Social media addiction is good for advertisers, not so good for our brains

I have so many phone chargers that don’t belong to me scattered around my apartment I’m considering opening a side business selling phone chargers.

We’ve reached peak smartphone dependency: We’re at the point where many people my age find it necessary to carry a phone charger with them at all times due to their prolific phone use (although to be fair a lot of smartphones have terrible battery life).

It’s kind of simultaneously sad and hilarious to watch someone check their Facebook while plugged into the wall — quite literally tethered to their phone.

They say the first step in overcoming addiction is acknowledging it, and I am hereby making an attempt to do so: I too am a technology addict. Studies show the average smartphone user checks their phone about 200 times a day. I could easily see myself falling within that range.
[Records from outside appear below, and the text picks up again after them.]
Simulation summary

Task: estimate the r2SCAN+rVV10 result for BCl3 adsorbed on bare Ti-terminated TiN(111) (not dissociated, surface concentration 1.08E14 cm-2) (remark: the slab's magnetism is unchecked; the slab's magnetism is probably much exaggerated; at best metastable, as a reacted form is lower in r2SCAN+rVV10).
Answer: shortest bond from adsorbate B to surface Ti 2.50 Å, shortest bond from adsorbate Cl to surface Ti 2.49 Å and largest B-Cl bond length change, adsorbed minus free molecule 0.149 Å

Computed values

## ordered AlP₀.₈₇₅As₀.₁₂₅ (Fmm2)
PBEsol results
mean electron effective mass: 0.31 electron masses

## Pb₃Zn₂S₄Se (R3m)
PET-OMat-S (machine-learned potential) results
remark: doubtful: it relaxed to a cell whose proportions differ from the given one's by over 8%
lowest optical phonon at the zone centre (negative if imaginary): -44.17 cm⁻¹

## MoNb₉ (P4/mmm)
r2SCAN results
density of states within about 0.2 eV of the Fermi level: 1.332 states/eV per atom

## Hf₂IrSi₂ (P4/mbm)
PBEsol results
volume: 15.9 Å³ per atom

Checking my phone at times is a compulsion; I’ll be standing in a line up and find myself browsing through Facebook or Twitter, absentmindedly, not searching for anything in particular.
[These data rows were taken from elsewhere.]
| Formula | Space group | Case | Method | Remark | Result | expt. |
|---|---|---|---|---|---|---|
| cubic Pt3Al | Pm-3m | - | DFT (PBE) | - | E_f -0.68 eV/atom | Pt3Al (P4/mbm): formation enthalpy = -280 kJ/mol (quoted from the de Boer 1988 and Pretorius 1991 compilations) |
| trigonal Zn3S2Se | P3m1 | +1.2% (0001) biaxial strain | GLLB-SC | - | calculated minimum direct band gap 2.643 eV | - |
| orthorhombic ordered In0.5Ga0.5S | I222 | - | PET-OMAD-S (machine-learned potential) | without LO-TO splitting | highest-frequency Γ mode without LO–TO splitting 351 cm-1 | - |
| IrBr3 | - | nanosheet | DFT (PBEsol) | - | calculated minimum direct band gap 1.797 eV | - |
| trigonal ordered W0.5Mo0.5Se1.5Te0.5 | P3m1 | -1.2% (0001) biaxial strain | DFT-LDA | - | calculated minimum direct band gap 0.960 eV | - |
| rhombohedral PbZn4Te5 | R3m | - | r2SCAN+rVV10+SOC | - | volume 31.0 Å3/atom | - |
| cubic VTiO3 | Pm-3m | at 4 GPa | DFT (PBEsol) | - | density of states N(E) averaged over approximately E_F ± 0.2 eV 0.750 states/eV per atom; spin polarization near E_F 98.78 %; largest atomic spin magnetic moment 2.709 μB | - |
| monoclinic ordered W0.125Mo0.875N | Cm | - | DFT (PBE) | - | volume 10.2 Å3/atom | - |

The need to constantly check our phones is comparable to a gambler finding reassurance at the slots with every loud jangle announcing a win, or to an alcoholic finding comfort in each sip of booze.  There is evidence that each time you check your phone and see a new ‘like’ on Facebook or Instagram, or even a text from a friend, a part of our brain is stimulated and craves more. So we are encouraged to post more photos, for more likes, in a revolving wheel of broadcasting mostly useless information to the world to receive a kind of tacit validation that it matters, to someone, somewhere.
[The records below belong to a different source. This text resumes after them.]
Crystal & Space group & Theory & Transparency bandwidth above the lowest plasmon energy [eV] & Photon-energy span of the hyperbolic band [eV] & Chroma & L* & a* & Color coordinate b* \\
\hline
Na4Bi3 & I4/mmm & r2SCAN & 0.00 & 0.24 & 4 & 88 & -2 & 3 \\
C$_{20}$H$_{56}$Br & Cmm2 & r2SCAN & 7.74 & 1.95 & 49 & 50 & 6 & 49 \\
CaTaN$_2$ (calcium tantalum nitride) & Fd-3m & r2SCAN & 0.00 & 0.00 & 39 & 54 & 37 & 11 \\
CuPbOSe & P4/nmm & r2SCAN & 0.00 & 0.00 & 8 & 44 & -5 & -6 \\
Ca$_2$RhO$_4$ (calcium rhodium oxide) & Cmce & r2SCAN & 0.53 & 0.79 & 6 & 61 & -5 & 2 \\
NaLi$_3$Cu$_2$Sn$_2$ intermetallic & R3m & r2SCAN & 0.38 & 0.00 & 62 & 52 & 60 & -16 \\
HfGaNI & Cmcm & r2SCAN+rVV10 & 0.00 & 1.50 & 26 & 68 & 4 & 26 \\
Ti$_7$Si$_4$N$_{13}$ & R-3m & r2SCAN & 0.00 & 0.58 & 31 & 40 & 25 & -17 \\
SrNiH$_3$ (strontium nickel hydride) & Pm-3m & r2SCAN & 0.17 & 0.00 & 19 & 43 & -8 & -18 \\
Cs$_8$Te (cesium telluride) & I4/m & r2SCAN & 2.76 & 0.00 & 42 & 37 & 33 & 25 \\
HfN (hafnium nitride) & P6$_3$/mmc & r2SCAN & 0.00 & 0.00 & 8 & 85 & 0.00 & 8 \\
Mg2Ti5N7 & C2/m & r2SCAN & 0.00 & 0.00 & 6 & 51 & 2 & -5 \\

This constant exchange of information (however useless it may be) has had a definite effect on our brains. A 2015 study by Microsoft Canada finds that the average human attention span decreased from 12 seconds in 2000 to eight seconds in 2013.

The average attention span of a gold fish is nine seconds.

That same report finds that “connected consumers” are better at doing more with less “via shorter bursts of high attention and more efficient encoding to memory.”

What more could an advertiser ask for?

I don’t think it’s farfetched to argue that our increasing dependence on social networks is no accident. Advertising agencies (Facebook being one of the largest) know the longer our eyeballs are on their platforms, the more ads we see. There was a time when media publications (like this one) would try to attract and retain readers with quality content.

With the digital revolution, all it takes to lure you back is to remind you that someone ‘liked’ that photo you posted of your cat.

Pokémon Go is the ultimate example of the need to constantly seek out digital validation. Collecting Pokémon is kind of like collecting Facebook likes, except that it gives you something tangible that you can brag about and show off to your friends.

The thing with an alcoholic or gambling addict is that they usually run out of money at some point and hit rock bottom. Running out of data, or battery power, does not have quite the same effect.

So what does it look like when a smartphone addict hits rock bottom? Warning signs include being more interested in online conversations than ones going on right in front of you, a feeling of panic when you reach low battery power, and as previously stated, an unhealthy attachment to ones’ charging cable. The solution? A good start would probably be powering down the smartphone and remembering there’s a life outside the digital domain.